## Required work
[A] Which three headings, each starting with an asterisk, does the commit email about `LexOrdering` contain? List them in order.
[B] According to the commit email about `LexOrdering`, from which field is the `set` field logically derived?

## Text
***

This is an automated email from the ASF dual-hosted git repository.

alamb pushed a commit to branch main
in repository https://gitbox.apache.org/repos/asf/datafusion.git


The following commit(s) were added to refs/heads/main by this push:
     new f99a6cf6ab Improve `PartialEq`, `Eq` speed for `LexOrdering`, make 
`PartialEq` and `PartialOrd` consistent (#17442)
f99a6cf6ab is described below

commit f99a6cf6ab1be38a70c63c319678144d9dfe5c0c
Author: Piotr Findeisen <piotr.findei...@gmail.com>
AuthorDate: Tue Sep 9 06:37:03 2025 -0700

    Improve `PartialEq`, `Eq` speed for `LexOrdering`, make `PartialEq` and 
`PartialOrd` consistent (#17442)
    
    * Improve `PartialEq`, `Eq` speed for `LexOrdering`
    
    When eq is derived, it unnecessarily invokes eq on the `set` field. It's
    more expensive that simple `Vec` eq done on the `expr` field.
    Fortunately it's redundant, the `set` field is logically derived from
    `expr`.
    
    This also updates `PartialOrd` implementation to emphasize the fact that
    `PartialEq` and `PartialOrd` need to be consistent. They already were
    consistent, it's a stylistic change.
    
    * Remove duplicate logic for `LexOrdering` bookkeeping
    
    Remove duplicate logic for keeping `expr` and `set` fields in sync
    between `LexOrdering::new` / `LexOrdering::construct` and
    `LexOrdering::push`. This is done by reusing `push` during construction.
    
    This also changes internal construction API, enforcing that degenerate
    instance is never returned to the caller.
    
    * Drop Vec::with_capacity pre-sizing
    
    It's not really needed. Was there only for behavior consistency with
    collect into Vec, but it is not necessarily strictly better than just
    Vec:new due to filtering.
---
 datafusion/functions-aggregate/src/array_agg.rs  |  2 +-
 datafusion/physical-expr-common/src/sort_expr.rs | 57 ++++++++++++++----------
 2 files changed, 35 insertions(+), 24 deletions(-)

***

## Data segment
the insulator's conduction edge over the channel's valence edge is 0.15 eV above one group's measured value, and the barrier for holes is 1.05 eV above what follows from that group's gap of the insulator.", "this_stack": {"electron_barrier_ev": 2.531, "hole_barrier_ev": 3.488, "r2scan_gap_at_one_k_point_ev": 1.762}, "mean_of_all_stacks": {"electron_barrier_ev": 2.508, "hole_barrier_ev": 3.51, "percent_with_a_gap": 100.0}, "partly_crystallised": false, "strongest_bragg_peak_of_the_cations": 0.173, "mean_atom_of_the_channel_faces": {"bonds_to_insulator_anions": 2.0, "bonds_to_insulator_cations": 0.188, "bonds_along_the_face": 0.0, "share_with_under_four_bonds": 0.0}, "largest_force_left_ev_angstrom": 0.112, "without_the_dft_melt": {"electron_barrier_ev": 2.142, "hole_barrier_ev": 3.877}, "share_of_face_bonds_that_outlasted_the_dft_melt": 0.5, "share_of_insulator_bonds_that_outlasted_it": 0.17, "oxygen_oxygen_bonds": 0, "structure_from_learned_potential": {"lattice_angstrom": [[11.336, 0.0, 0.0], [0.0, 11.336, 0.0], [0.0, 0.0, 31.214]], "sites_fractional": [["Ga", 0.0343, 0.0522, 0.463], ["Ga", 0.2626, 0.2617, 0.4452], ["Ga", 0.9787, 0.4936, 0.4643], ["Ga", 0.2815, 0.7881, 0.4452], ["Ga", 0.5033, 0.9934, 0.4494], ["Ga", 0.7764, 0.2633, 0.4598], ["Ga", 0.5055, 0.5136, 0.4524], ["Ga", 0.7198, 0.7175, 0.4434], ["As", 0.1249, 0.3951, 0.4114], ["As", 0.3936, 0.1349, 0.4058], ["As", 0.1218, 0.8922, 0.4118], ["As", 0.3809, 0.6327, 0.4052], ["As", 0.6317, 0.3753, 0.4128], ["As", 0.8863, 0.1333, 0.4118], ["As", 0.6304, 0.877, 0.4039], ["As", 0.8822, 0.6201, 0.4099], ["Ga", 0.0076, 0.2578, 0.3648], ["Ga", 0.2538, 0.0065, 0.3643], ["Ga", 0.0059, 0.757, 0.3649], ["Ga", 0.2509, 0.5063, 0.363], ["Ga", 0.5119, 0.2593, 0.3622], ["Ga", 0.7609, 0.0078, 0.3637], ["Ga", 0.5037, 0.7539, 0.3598], ["Ga", 0.7505, 0.4988, 0.3639], ["As", 0.125, 0.125, 0.3178], ["As", 0.375, 0.375, 0.3178], ["As", 0.125, 0.625, 0.3178], ["As", 0.375, 0.875, 0.3178], ["As", 0.625, 0.125, 0.3178], ["As", 0.875, 0.375, 0.3178], ["As", 0.625, 0.625, 0.3178], ["As", 0.875, 0.875, 0.3178], ["Ga", 0.0, 0.0, 0.2724], ["Ga", 0.25, 0.25, 0.2724], ["Ga", 0.0, 0.5, 0.2724], ["Ga", 0.25, 0.75, 0.2724], ["Ga", 0.5, 0.0, 0.2724], ["Ga", 0.75, 0.25, 0.2724], ["Ga", 0.5, 0.5, 0.2724], ["Ga", 0.75, 0.75, 0.2724], ["As", 0.125, 0.375, 0.227], ["As", 0.375, 0.125, 0.227], ["As", 0.125, 0.875, 0.227], ["As", 0.375, 0.625, 0.227], ["As", 0.625, 0.375, 0.227], ["As", 0.875, 0.125, 0.227], ["As", 0.625, 0.875, 0.227], ["As", 0.875, 0.625, 0.227], ["Ga", 0.0, 0.25, 0.1816], ["Ga", 0.25, 0.0, 0.1816], ["Ga", 0.0, 0.75, 0.1816], ["Ga", 0.25, 0.5, 0.1816], ["Ga", 0.5, 0.25, 0.1816], ["Ga", 0.75, 0.0, 0.1816], ["Ga", 0.5, 0.75, 0.1816], ["Ga", 0.75, 0.5, 0.1816], ["As", 0.125, 0.125, 0.1362], ["As", 0.375, 0.375, 0.1362], ["As", 0.125, 0.625, 0.1362], ["As", 0.375, 0.875, 0.1362], ["As", 0.625, 0.125, 0.1362], ["As", 0.875, 0.375, 0.1362], ["As", 0.625, 0.625, 0.1362], ["As", 0.875, 0.875, 0.1362], ["Ga", 0.9998, 0.0054, 0.0887], ["Ga", 0.2524, 0.244, 0.0913], ["Ga", 0.0038, 0.497, 0.0909], ["Ga", 0.2473, 0.7501, 0.09], ["Ga", 0.5062, 0.996, 0.089], ["Ga", 0.7461, 0.2526, 0.0913], ["Ga", 0.4975, 0.5056, 0.0901], ["Ga", 0.7462, 0.7515, 0.0909], ["As", 0.1191, 0.3569, 0.046], ["As", 0.3835, 0.1259, 0.0449], ["As", 0.1268, 0.8759, 0.0427], ["As", 0.3616, 0.6184, 0.0425], ["As", 0.6306, 0.3871, 0.0466], ["As", 0.8654, 0.1292, 0.0448], ["As", 0.6296, 0.8714, 0.0391], ["As", 0.8735, 0.6245, 0.0496], ["Ga", 0.9723, 0.2613, 0.9956], ["Ga", 0.2789, 0.9802, 0.0015], ["Ga", 0.9689, 0.7664, 0.0041], ["Ga", 0.2514, 0.4585, 0.9989], ["Ga", 0.5009, 0.2692, 0.0031], ["Ga", 0.7825, 0.9836, 0.9947], ["Ga", 0.4833, 0.752, 0.9991], ["Ga", 0.7709, 0.4938, 0.9989], ["Al", 0.5164, 0.5408, 0.8077], ["O", 0.1359, 0.5116, 0.7002], ["Al", 0.3585, 0.6409, 0.5235], ["O", 0.9645, 0.2537, 0.8125], ["Al", 0.543, 0.9172, 0.7115], ["O", 0.3059, 0.334, 0.5876], ["O", 0.0156, 0.6863, 0.7381], ["Al", 0.6858, 0.0552, 0.5284], ["Al", 0.3455, 0.6825, 0.9184], ["O", 0.974, 0.6513, 0.6417], ["O", 0.7394, 0.696, 0.6439], ["O", 0.4879, 0.6604, 0.9473], ["Al", 0.1607, 0.3666, 0.5983], ["Al", 0.1136, 0.2496, 0.8369], ["O", 0.24, 0.2534, 0.8006], ["O", 0.2659, 0.8342, 0.6238], ["O", 0.3237, 0.6021, 0.5734], ["Al", 0.9027, 0.5885, 0.7608], ["Al", 0.8334, 0.3773, 0.6219], ["Al", 0.4135, 0.5454, 0.6665], ["Al", 0.8018, 0.1507, 0.6059], ["O", 0.1921, 0.7071, 0.9063], ["O", 0.8869, 0.0225, 0.6082], ["Al", 0.4212, 0.2726, 0.6922], ["Al", 0.4183, 0.9129, 0.5278], ["Al", 0.9356, 0.383, 0.5426], ["O", 0.4999, 0.2909, 0.5602], ["O", 0.1644, 0.1478, 0.4672], ["Al", 0.6576, 0.1532, 0.9201], ["O", 0.8863, 0.3641, 0.4868], ["O", 0.3154, 0.0231, 0.7685], ["Al", 0.7185, 0.4605, 0.7895], ["Al", 0.0346, 0.7035, 0.9034], ["O", 0.6025, 0.5469, 0.7608], ["Al", 0.7897, 0.7151, 0.8456], ["O", 0.5855, 0.2295, 0.8757], ["Al", 0.9814, 0.2607, 0.6769], ["O", 0.9983, 0.1698, 0.9496], ["Al", 0.0411, 0.5216, 0.6578], ["Al", 0.6636, 0.9352, 0.7884], ["O", 0.3003, 0.6512, 0.6624], ["Al", 0.0023, 0.5115, 0.948], ["O", 0.256, 0.1208, 0.56], ["O", 0.2897, 0.0858, 0.6367], ["O", 0.8943, 0.4856, 0.5853], ["O", 0.4605, 0.1355, 0.8144], ["O", 0.7743, 0.8527, 0.8172], ["O", 0.0277, 0.1038, 0.522], ["Al", 0.3898, 0.9813, 0.8186], ["O", 0.892, 0.8807, 0.9766], ["Al", 0.5446, 0.3525, 0.6095], ["O", 0.1703, 0.3815, 0.8587], ["Al", 0.188, 0.1532, 0.6689], ["Al", 0.8649, 0.8319, 0.5226], ["Al", 0.8996, 0.1089, 0.9137], ["O", 0.8018, 0.2091, 0.8863], ["Al", 0.7349, 0.7522, 0.593], ["Al", 0.5287, 0.7818, 0.8558], ["O", 0.9346, 0.7734, 0.8663], ["O", 0.6469, 0.8648, 0.5756], ["Al", 0.9937, 0.9776, 0.6463], ["O", 0.1084, 0.7105, 0.574], ["Al", 0.2515, 0.9751, 0.5935], ["O", 0.8019, 0.647, 0.7196], ["Al", 0.9239, 0.9025, 0.8297], ["O", 0.8133, 0.608, 0.8065], ["O", 0.4562, 0.6741, 0.8225], ["Al", 0.3438, 0.1754, 0.7691], ["O", 0.2346, 0.7033, 0.4945], ["O", 0.9952, 0.6684, 0.9573], ["Al", 0.5758, 0.976, 0.6062], ["Al", 0.579, 0.3668, 0.853], ["O", 0.1516, 0.4691, 0.951], ["O", 0.4137, 0.8101, 0.8923], ["O", 0.6663, 0.0971, 0.5852], ["Al", 0.1632, 0.1971, 0.5244], ["O", 0.5747, 0.9504, 0.6597], ["O", 0.4666, 0.7561, 0.5247], ["O", 0.6839, 0.4191, 0.6263], ["O", 0.3013, 0.8509, 0.8126], ["O", 0.5436, 0.4446, 0.9048], ["O", 0.1169, 0.1428, 0.8747], ["O", 0.6029, 0.2337, 0.9623], ["O", 0.585, 0.027, 0.7495], ["Al", 0.8388, 0.1585, 0.8345], ["Al", 0.6444, 0.6625, 0.7248], ["O", 0.6292, 0.8117, 0.7419], ["Al", 0.2745, 0.4166, 0.8164], ["Al", 0.9803, 0.6179, 0.5772], ["O", 0.1729, 0.8694, 0.7117], ["O", 0.0301, 0.5038, 0.7804], ["Al", 0.9756, 0.0015, 0.5587], ["O", 0.0815, 0.3189, 0.5523], ["Al", 0.2293, 0.6679, 0.6083], ["Al", 0.29, 0.8041, 0.6771], ["O", 0.6955, 0.1733, 0.4947], ["O", 0.9353, 0.4123, 0.6638], ["O", 0.4339, 0.4163, 0.8245], ["Al", 0.178, 0.5183, 0.8882], ["O", 0.1262, 0.2861, 0.6465], ["O", 0.5533, 0.9882, 0.5065], ["Al", 0.3812, 0.3738, 0.5382], ["O", 0.3302, 0.5264, 0.9081], ["O", 0.3585, 0.4148, 0.6895], ["Al", 0.459, 0.1463, 0.8739], ["O", 0.8375, 0.4281, 0.756], ["O", 0.3824, 0.372, 0.9774], ["O", 0.9137, 0.0327, 0.86], ["O", 0.5366, 0.9085, 0.8237], ["O", 0.6138, 0.6192, 0.4743], ["Al", 0.2086, 0.3777, 0.7161], ["O", 0.2507,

***

## Per-task answers
[A]
- Improve `PartialEq`, `Eq` speed for `LexOrdering`
- Remove duplicate logic for `LexOrdering` bookkeeping
- Drop Vec::with_capacity pre-sizing

[B] The `expr` field.